1st August 2017
As a window on to the hate-fuelled quagmire that has shaped much of modern history – that being the enduring religious, ethnic and tribal tensions between the State of Israel and her Arab neighbours – ‘Forever Pure’ makes disheartening viewing and leaves one fatalistically bleak about the future of the region and, by extension, any chances of global stability. It’s probably a good job then that Maya Zinshtein’s film is nothing but a compelling and powerful documentary experience as it delivers its bad news for humanity.
At the start of the 2012/3 season, Israeli football club Beiktar Jerusalem – historically a political symbol for 2nd class Israeli citizens and possessed of right-wing affiliations – have been struggling near the bottom of the league for the last four years. This seems to matter little to the Beiktar supporters as a crowd of 2,000 greets them at the training ground before the season has even begun. The crowd is largely made up of a group called La Familia, the team’s hard-core fanbase of radical nationalists. “I love you/I think about you always and forever” the crowd chant. The passion and fervour of these supporters is absolutely clear; Beiktar appears to mean far more than just football.

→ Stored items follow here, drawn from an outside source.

Calculated properties

Q: What does rev-vdW-DF2 on r2SCAN+rVV10 geometries give for the reaction Si-O + H2O → Si-OH + H-O of one molecule with one Si-O bond in a-SiOₓ (x = 1.5, Si44O66 model) (scission of a representative 1.6 Å bond, with 4 O around the attacked silicon and 2 Si subtending 156° at the leaving oxygen) (remark: barely checked against measurements; the glass is a bond-switching model; probably about 0.2 eV too low, to judge by coupled cluster on molecules; the attacked bond doesn't fully break; a higher saddle may lie on the way)?
A: The barrier height ΔE‡ relative to the infinitely separated molecule and glass is 1.27 eV and the barrier height from the molecule's lowest-energy configuration adjacent to the bond is 1.18 eV.

Task: estimate the r2SCAN+rVV10 result for the reaction Si-CH3 + H2O → Si-OH + CH4 of one molecule with one Si-CH3 bond in amorphous porous organosilicate (SiCOH) with a 2:3 molar ratio of methyl groups to silicon (Si27C18O45H54 structural model) (single site chosen for a low-energy transition state: bond length 1.84 Å, Si under attack with 3 O and 1 C neighbors, departing C with 3 H and 1 Si neighbors and angles to the bond of 110°, 111° and 111°) (remark: barely checked against measurements; the glass is a bond-switching model; probably about 0.2 eV too low, to judge by coupled cluster on molecules; includes a lasting rearrangement of the glass).
Answer: barrier height ΔE‡ relative to the infinitely separated molecule and glass 1.57 eV

Q: What does ωB97M-V//r2SCAN+rVV10 give for the reaction O-H* + MoO2Cl2 → O-MoO2Cl* + HCl at a full inhibitor layer of methanesulfonic acid (bound by MeSO3H + OH* → CH3SO3* + H2O; 3.6 per nm²) on amorphous Al2O3 surface bearing 7.2 OH groups per nm² (simulation cell cross-section 1.11 nm²) (remark: not checked against measurements; one patch of a glass that a learned potential made; the slab has a lower form)?
A: The transition-state energy relative to the separated reactants is 1.05 eV, the activation energy Ea referenced to the adsorbed state is 2.03 eV, the reaction energy before product desorption, relative to the separated reactants is 0.09 eV and the reaction energy from the separated reactants to the separated products is 0.30 eV.

Q: What does rev-vdW-DF2 on r2SCAN+rVV10 geometries give for the reaction Si-H + CH3OH → Si-OCH3 + H2 of one molecule with one Si-H bond in amorphous hydrogenated silicon nitride (SiN:H) with 20 atomic percent hydrogen (simulation cell Si44N62H26) (for a single site chosen for its low-energy product, bond length 1.49 Å, the Si under attack bound to 1 H and 3 N and the departing H to 1 Si) (remark: barely checked against measurements; the glass is a bond-switching model; probably about 0.2 eV too low, to judge by coupled cluster on molecules)?
A: The barrier height ΔE‡ relative to the infinitely separated molecule and glass is 1.36 eV and the barrier height from the molecule's lowest-energy configuration adjacent to the bond is 2.06 eV.

Q: What does r2SCAN+rVV10 give for the reaction [C2H6N]* + AlMe3 → Me* + [C2H6N]AlMe2 (AlMe3 = trimethylaluminium) at a full inhibitor layer of bis(dimethylamino)dimethylsilane (bound by SiMe2(NMe2)2 → SiC4H12N* + C2H6N*; 1.3 per nm²) on clean W(110) (simulation cell cross-section 1.48 nm²) (remark: not checked against measurements; from a constrained structure, not a true saddle)?
A: The transition-state energy relative to the separated reactants is -1.02 eV.

Task: estimate the optB88-vdW//r2SCAN+rVV10 result for the reaction Ru(tmm)(CO)3 → Ru(tmm)(CO)2* + CO (Ru(tmm)(CO)3 = tricarbonyl(trimethylenemethane)ruthenium) at a full inhibitor layer of aniline (bound by aniline + OH* → C6H6N* + H2O; 4.2 per nm²), less one molecule per cell, on Cu2O(100) with 5.6 bridging OH/nm² (model of native copper oxide) (simulation cell cross-section 1.43 nm²) (remark: not checked against measurements; from a constrained structure, not a true saddle).
Answer: transition-state energy relative to the separated reactants 1.10 eV, activation energy Ea referenced to the adsorbed state 1.94 eV and ETS(inhibited) − ETS(uninhibited), each at its best site 0.43 eV

Task: estimate the rev-vdW-DF2//r2SCAN+rVV10 result for the reaction HfCp2Me2 → C12H15Hf* + H* (by C-H scission; HfCp2Me2 = bis(cyclopentadienyl)dimethylhafnium) on bare TiSi2(001) in the C54 phase (simulation cell cross-section 1.57 nm²) (remark: r2SCAN+rVV10 missed its lab check on barriers; the slab has a lower form).
Answer: transition-state energy relative to the separated reactants -0.79 eV and highest barrier measured from an on-path minimum 0.85 eV

Q: What does optB88-vdW//r2SCAN+rVV10 give for the reaction N-[C2H6ClSi]* + MoCl5 → N-MoCl4* + [C2H6ClSi]Cl at a full inhibitor layer of dichlorodimethylsilane (bound by SiMe2Cl2 + H* → SiC2H6Cl* + HCl; 2.6 per nm²), less one molecule per cell, on a-Si3N4 with an areal density of 4.3 per nm² for NH2 and 4.3 per nm² for NH (simulation cell cross-section 1.16 nm²) (remark: not checked against measurements; a structure isn't fully relaxed; from a constrained structure, not a true saddle; its edge-sharing tetrahedra may be unusually reactive; one patch of a glass that a learned potential made; the slab has a lower form)?
A: The transition-state energy relative to the separated reactants is 3.06 eV and the activation energy Ea referenced to the adsorbed state is 4.36 eV.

After the first half of the season sees an ascendant Beiktar reach 4th place in the league, a bizarre decision by the club’s Israeli-Russian oligarch Arcadi Gaydamak sees them travel to Chechnya for a mid-season friendly. Gaydamak is immediately presented as a dubious character; the French police have a warrant for his arrest, he is implicated in a shady arms deal with Angola and, knowing next to nothing about football, it’s revealed that he bought the club to enhance his own political aspirations. His true motivation behind the Chechen trip is anyone’s guess. However, the outcome is this: Beiktar sign both Dzhabrail Kadiyev and Zaur Sadayev – the first Muslim players in the club’s history.
A great strength of ‘Forever Pure’ lies in the fact that it is utilises an ample amount of footage that captures all key events and, aside from the scant use of on screen text and a judiciously balanced amount of talking head interviews, requires little reconstructive assistance. The viewer is therefore thrown into a highly visual narrative of football matches, training sessions, crowd scenes, press conferences, changing rooms and behind-the-scenes moments. This makes the film a pleasingly immersive experience and it hums with an intensity that rarely subsides.
The fallout from the signing of both players is sadly predictable but nonetheless shocking in its unwavering spite; the players are booed and jeered at their first training sessions, and a chorus translating as “fuck you Kadiyev/Sadayev” – to the tune of The White Stripes’ ‘Seven Nation Army – rings around the stadium for their first home appearance. The teenage Kadiyev fans the flames of his own precarious situation after being red-carded following an altercation with a spectator. As for Sadayev’s situation, it seems temporarily aided after he scores his first goal. However, this only serves to induce a partial walkout by some sections of the Beiktar crowd and a near total boycotting of subsequent matches sees the club thrown into chaos.
Zinshtein’s film also touches on the subjects of individual expediency and demagoguery as we learn of Beiktar’s significant role in the political landscape. We see a series of aspiring public figures (there’s a clip of Benjamin Netanyahu performing headers on the Beiktar pitch) effectively using the club as a propaganda tool on the path toward political power. Meanwhile, young defender Ofir Kriaf’s currying favour with the boycotting supporters appears both a way of appeasing his own links to La Familia and – after the fans reject goalkeeper and former favourite Ariel Harush for having the temerity to make his Muslim teammates feel welcome – ensuring his own future success at the club.
The film highlights an irony that reveals the extent of the hardline Beiktar fans’ ignorance – though La Familia’s raison d’être seems to be that of anti-Arab animus, Kadiyev and Sadayev are both Chechans, not Arabs. There’s also a reminder that this deeply-rooted enmity is very much a two sided affair as Beiktar face Israeli-Arab club Bnei Sakhnin in a vital last match of the season. “Beiktar fans, they are all sick, with swine flu, they should die young” the opposing fans sing.
One can only feel a little deflated after this account of the awful treatment incurred by two young footballers for merely being of a differing religious background. Furthermore, the postscripts updating us on the film’s main players and the current direction of Bektair Jerusalem F.C offer next to no hope. At least we are left with the consolation of this highly absorbing microcosm of a complex global issue.
Forever Pure is released on DVD on Monday 7th August.